● **Provided passage**:

PyTorch Version: `torch_shm_manager` error when running with multiprocessing

alex-razor commented 5 years ago

Running code doesnt work. I get the following error:

(venv) juggernaut@xmen9:/hdd/AlphaPose$ python demo.py --indir examples/demo/
Loading YOLO model..
torch_shm_manager: error while loading shared libraries: libcudart.so.10.0: cannot open shared object file: No such file or directory
Traceback (most recent call last):
  File "/usr/lib/python3.6/multiprocessing/queues.py", line 234, in _feed
    obj = _ForkingPickler.dumps(obj)
  File "/usr/lib/python3.6/multiprocessing/reduction.py", line 51, in dumps
    cls(buf, protocol).dump(obj)
  File "/hdd/kps_pipeline/venv/lib/python3.6/site-packages/torch/multiprocessing/reductions.py", line 314, in reduce_storage
    metadata = storage._share_filename_()
RuntimeError: error executing torch_shm_manager at "/hdd/kps_pipeline/venv/lib/python3.6/site-packages/torch/bin/torch_shm_manager" at /pytorch/torch/lib/libshm/core.cpp:99
torch_shm_manager: error while loading shared libraries: libcudart.so.10.0: cannot open shared object file: No such file or directory
Traceback (most recent call last):
  File "/usr/lib/python3.6/multiprocessing/queues.py", line 234, in _feed
    obj = _ForkingPickler.dumps(obj)
  File "/usr/lib/python3.6/multiprocessing/reduction.py", line 51, in dumps
    cls(buf, protocol).dump(obj)
  File "/hdd/kps_pipeline/venv/lib/python3.6/site-packages/torch/multiprocessing/reductions.py", line 314, in reduce_storage
    metadata = storage._share_filename_()

● **Assignment 1**: Using the torch_shm_manager thread, explain in one or two sentences why torch_shm_manager reports an error while loading shared libraries.
● **Assignment 2**: Which directory is passed to `--indir` in the command shown in the torch_shm_manager thread?

● **Material provided**:
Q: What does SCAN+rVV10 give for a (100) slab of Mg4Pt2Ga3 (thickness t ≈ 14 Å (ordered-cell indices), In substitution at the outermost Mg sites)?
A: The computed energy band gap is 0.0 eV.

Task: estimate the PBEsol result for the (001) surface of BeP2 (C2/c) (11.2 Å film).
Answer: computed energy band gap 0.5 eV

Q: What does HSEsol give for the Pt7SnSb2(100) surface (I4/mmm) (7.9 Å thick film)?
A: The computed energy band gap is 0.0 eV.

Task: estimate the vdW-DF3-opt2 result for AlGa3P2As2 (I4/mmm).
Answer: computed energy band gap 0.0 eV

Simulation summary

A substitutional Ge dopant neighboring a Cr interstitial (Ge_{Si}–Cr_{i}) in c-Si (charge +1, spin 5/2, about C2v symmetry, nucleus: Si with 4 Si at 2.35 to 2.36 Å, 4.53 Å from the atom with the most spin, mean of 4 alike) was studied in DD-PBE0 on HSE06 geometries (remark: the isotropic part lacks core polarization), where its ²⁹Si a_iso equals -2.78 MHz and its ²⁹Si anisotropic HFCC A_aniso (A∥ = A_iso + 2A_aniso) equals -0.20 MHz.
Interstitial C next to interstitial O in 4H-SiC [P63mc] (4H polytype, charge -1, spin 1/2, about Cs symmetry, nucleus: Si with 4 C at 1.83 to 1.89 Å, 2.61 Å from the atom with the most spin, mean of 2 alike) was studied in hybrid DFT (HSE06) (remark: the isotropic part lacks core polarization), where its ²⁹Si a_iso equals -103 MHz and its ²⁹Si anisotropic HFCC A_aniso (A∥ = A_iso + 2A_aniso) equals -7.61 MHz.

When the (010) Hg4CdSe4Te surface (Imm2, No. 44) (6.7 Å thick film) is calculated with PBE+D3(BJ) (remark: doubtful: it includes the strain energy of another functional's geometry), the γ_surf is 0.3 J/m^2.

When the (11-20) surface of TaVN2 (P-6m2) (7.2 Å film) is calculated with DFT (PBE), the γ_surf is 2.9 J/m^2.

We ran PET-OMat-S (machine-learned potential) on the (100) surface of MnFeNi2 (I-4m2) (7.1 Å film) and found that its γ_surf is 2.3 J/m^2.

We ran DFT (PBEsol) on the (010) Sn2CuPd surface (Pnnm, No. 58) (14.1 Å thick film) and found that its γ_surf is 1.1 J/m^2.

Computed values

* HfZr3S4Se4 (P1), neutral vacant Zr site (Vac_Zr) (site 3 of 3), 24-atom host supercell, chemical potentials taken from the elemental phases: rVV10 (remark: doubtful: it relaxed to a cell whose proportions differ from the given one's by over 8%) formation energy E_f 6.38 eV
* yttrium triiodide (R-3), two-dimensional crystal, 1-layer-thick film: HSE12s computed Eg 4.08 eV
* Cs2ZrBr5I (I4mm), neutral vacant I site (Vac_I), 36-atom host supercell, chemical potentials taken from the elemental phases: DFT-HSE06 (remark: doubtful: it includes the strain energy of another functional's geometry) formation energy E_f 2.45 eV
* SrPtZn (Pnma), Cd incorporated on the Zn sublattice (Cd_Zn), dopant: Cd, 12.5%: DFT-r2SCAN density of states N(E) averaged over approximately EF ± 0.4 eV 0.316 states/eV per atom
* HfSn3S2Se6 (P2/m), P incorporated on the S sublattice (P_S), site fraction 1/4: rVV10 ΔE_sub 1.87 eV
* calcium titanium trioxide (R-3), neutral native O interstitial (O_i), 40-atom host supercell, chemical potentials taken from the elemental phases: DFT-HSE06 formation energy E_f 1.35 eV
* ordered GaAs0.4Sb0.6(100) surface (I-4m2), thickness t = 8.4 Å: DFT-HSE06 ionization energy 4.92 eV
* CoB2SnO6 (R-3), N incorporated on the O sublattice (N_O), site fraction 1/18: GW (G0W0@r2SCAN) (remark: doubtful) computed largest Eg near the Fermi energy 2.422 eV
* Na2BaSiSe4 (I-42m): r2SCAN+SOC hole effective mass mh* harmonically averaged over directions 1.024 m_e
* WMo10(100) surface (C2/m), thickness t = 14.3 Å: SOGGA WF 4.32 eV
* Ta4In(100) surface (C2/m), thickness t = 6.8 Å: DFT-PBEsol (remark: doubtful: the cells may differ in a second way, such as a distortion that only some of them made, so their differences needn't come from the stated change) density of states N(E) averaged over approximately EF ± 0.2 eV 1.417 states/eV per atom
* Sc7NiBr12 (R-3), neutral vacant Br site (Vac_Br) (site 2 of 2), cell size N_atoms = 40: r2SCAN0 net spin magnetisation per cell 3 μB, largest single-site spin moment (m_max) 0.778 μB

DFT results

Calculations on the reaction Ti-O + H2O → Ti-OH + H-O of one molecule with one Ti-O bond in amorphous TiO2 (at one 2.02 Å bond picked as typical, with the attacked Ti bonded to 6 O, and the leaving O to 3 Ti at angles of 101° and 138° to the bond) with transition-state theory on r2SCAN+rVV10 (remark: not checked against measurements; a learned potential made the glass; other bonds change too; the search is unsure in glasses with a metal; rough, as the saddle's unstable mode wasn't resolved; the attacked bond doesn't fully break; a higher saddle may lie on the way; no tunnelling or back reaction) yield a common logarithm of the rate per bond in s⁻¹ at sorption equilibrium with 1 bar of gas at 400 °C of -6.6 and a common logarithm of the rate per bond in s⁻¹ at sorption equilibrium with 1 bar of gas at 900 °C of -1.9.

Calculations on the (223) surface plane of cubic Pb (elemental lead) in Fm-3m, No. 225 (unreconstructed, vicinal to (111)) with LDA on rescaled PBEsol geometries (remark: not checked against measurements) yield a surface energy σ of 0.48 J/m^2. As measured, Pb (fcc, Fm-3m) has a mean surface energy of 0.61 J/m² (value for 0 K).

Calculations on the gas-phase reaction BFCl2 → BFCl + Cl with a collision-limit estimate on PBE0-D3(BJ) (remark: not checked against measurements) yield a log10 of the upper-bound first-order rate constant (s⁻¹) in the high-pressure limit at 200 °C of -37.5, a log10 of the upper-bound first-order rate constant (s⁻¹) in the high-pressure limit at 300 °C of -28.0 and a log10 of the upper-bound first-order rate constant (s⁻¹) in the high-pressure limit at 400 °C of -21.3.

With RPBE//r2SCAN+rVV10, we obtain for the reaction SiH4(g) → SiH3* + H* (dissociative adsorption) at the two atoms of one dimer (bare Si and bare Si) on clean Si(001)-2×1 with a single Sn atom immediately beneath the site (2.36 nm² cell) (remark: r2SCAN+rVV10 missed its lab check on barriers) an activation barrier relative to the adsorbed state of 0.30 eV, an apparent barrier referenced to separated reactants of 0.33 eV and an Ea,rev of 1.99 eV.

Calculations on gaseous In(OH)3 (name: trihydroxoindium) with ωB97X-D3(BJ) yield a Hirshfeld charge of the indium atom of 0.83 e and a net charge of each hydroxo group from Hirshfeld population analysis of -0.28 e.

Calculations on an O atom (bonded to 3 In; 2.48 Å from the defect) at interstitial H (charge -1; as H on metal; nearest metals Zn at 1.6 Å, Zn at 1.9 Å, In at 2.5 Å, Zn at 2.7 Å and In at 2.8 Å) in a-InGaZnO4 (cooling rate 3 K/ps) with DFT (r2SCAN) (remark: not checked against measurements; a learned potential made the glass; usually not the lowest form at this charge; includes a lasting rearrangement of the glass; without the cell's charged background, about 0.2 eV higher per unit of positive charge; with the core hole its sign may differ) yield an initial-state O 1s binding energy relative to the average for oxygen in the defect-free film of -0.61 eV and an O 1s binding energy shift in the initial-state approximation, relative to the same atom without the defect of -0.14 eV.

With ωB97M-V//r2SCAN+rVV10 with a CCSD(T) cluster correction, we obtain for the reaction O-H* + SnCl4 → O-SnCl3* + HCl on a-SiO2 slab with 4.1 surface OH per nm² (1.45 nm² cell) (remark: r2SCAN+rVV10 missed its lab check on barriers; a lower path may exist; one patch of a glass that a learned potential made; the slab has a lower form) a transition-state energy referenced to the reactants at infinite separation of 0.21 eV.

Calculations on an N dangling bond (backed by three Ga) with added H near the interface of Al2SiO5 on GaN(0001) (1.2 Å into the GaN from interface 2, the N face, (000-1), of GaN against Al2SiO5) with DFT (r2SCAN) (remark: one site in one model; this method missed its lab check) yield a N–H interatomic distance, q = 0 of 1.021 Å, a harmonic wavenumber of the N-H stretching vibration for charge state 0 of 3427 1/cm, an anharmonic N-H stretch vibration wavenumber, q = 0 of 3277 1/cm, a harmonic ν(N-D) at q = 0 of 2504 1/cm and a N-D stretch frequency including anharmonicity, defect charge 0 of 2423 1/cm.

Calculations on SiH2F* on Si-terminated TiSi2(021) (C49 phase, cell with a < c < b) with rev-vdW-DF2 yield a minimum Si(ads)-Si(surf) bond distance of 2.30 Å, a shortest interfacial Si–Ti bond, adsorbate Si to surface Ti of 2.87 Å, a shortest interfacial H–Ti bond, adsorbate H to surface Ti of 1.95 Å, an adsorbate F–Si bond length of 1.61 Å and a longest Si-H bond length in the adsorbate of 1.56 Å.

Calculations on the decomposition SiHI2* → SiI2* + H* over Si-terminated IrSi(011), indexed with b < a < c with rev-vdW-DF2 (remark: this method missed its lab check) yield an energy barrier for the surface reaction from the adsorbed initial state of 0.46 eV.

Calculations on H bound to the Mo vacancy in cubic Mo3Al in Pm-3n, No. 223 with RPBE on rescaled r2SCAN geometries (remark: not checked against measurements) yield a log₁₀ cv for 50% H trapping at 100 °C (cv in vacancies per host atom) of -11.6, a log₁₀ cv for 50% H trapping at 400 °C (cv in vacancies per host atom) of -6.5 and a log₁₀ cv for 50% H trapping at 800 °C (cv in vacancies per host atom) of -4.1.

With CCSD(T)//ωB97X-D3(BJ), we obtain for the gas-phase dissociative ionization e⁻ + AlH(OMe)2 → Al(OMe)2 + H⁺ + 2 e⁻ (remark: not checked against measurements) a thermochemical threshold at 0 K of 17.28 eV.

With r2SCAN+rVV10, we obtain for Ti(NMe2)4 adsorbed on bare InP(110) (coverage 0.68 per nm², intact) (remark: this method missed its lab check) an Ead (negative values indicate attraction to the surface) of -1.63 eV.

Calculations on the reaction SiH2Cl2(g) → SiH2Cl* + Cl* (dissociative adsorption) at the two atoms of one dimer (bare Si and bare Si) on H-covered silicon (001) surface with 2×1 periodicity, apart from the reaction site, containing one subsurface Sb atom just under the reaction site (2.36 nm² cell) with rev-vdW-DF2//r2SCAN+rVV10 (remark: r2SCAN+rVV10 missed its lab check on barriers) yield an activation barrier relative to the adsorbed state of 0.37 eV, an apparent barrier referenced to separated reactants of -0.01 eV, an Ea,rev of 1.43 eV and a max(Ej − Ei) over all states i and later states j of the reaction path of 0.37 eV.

● **Task solution 1**: It cannot open the shared object file libcudart.so.10.0. The message gives the cause as "No such file or directory".

● **Task solution 2**: `examples/demo/`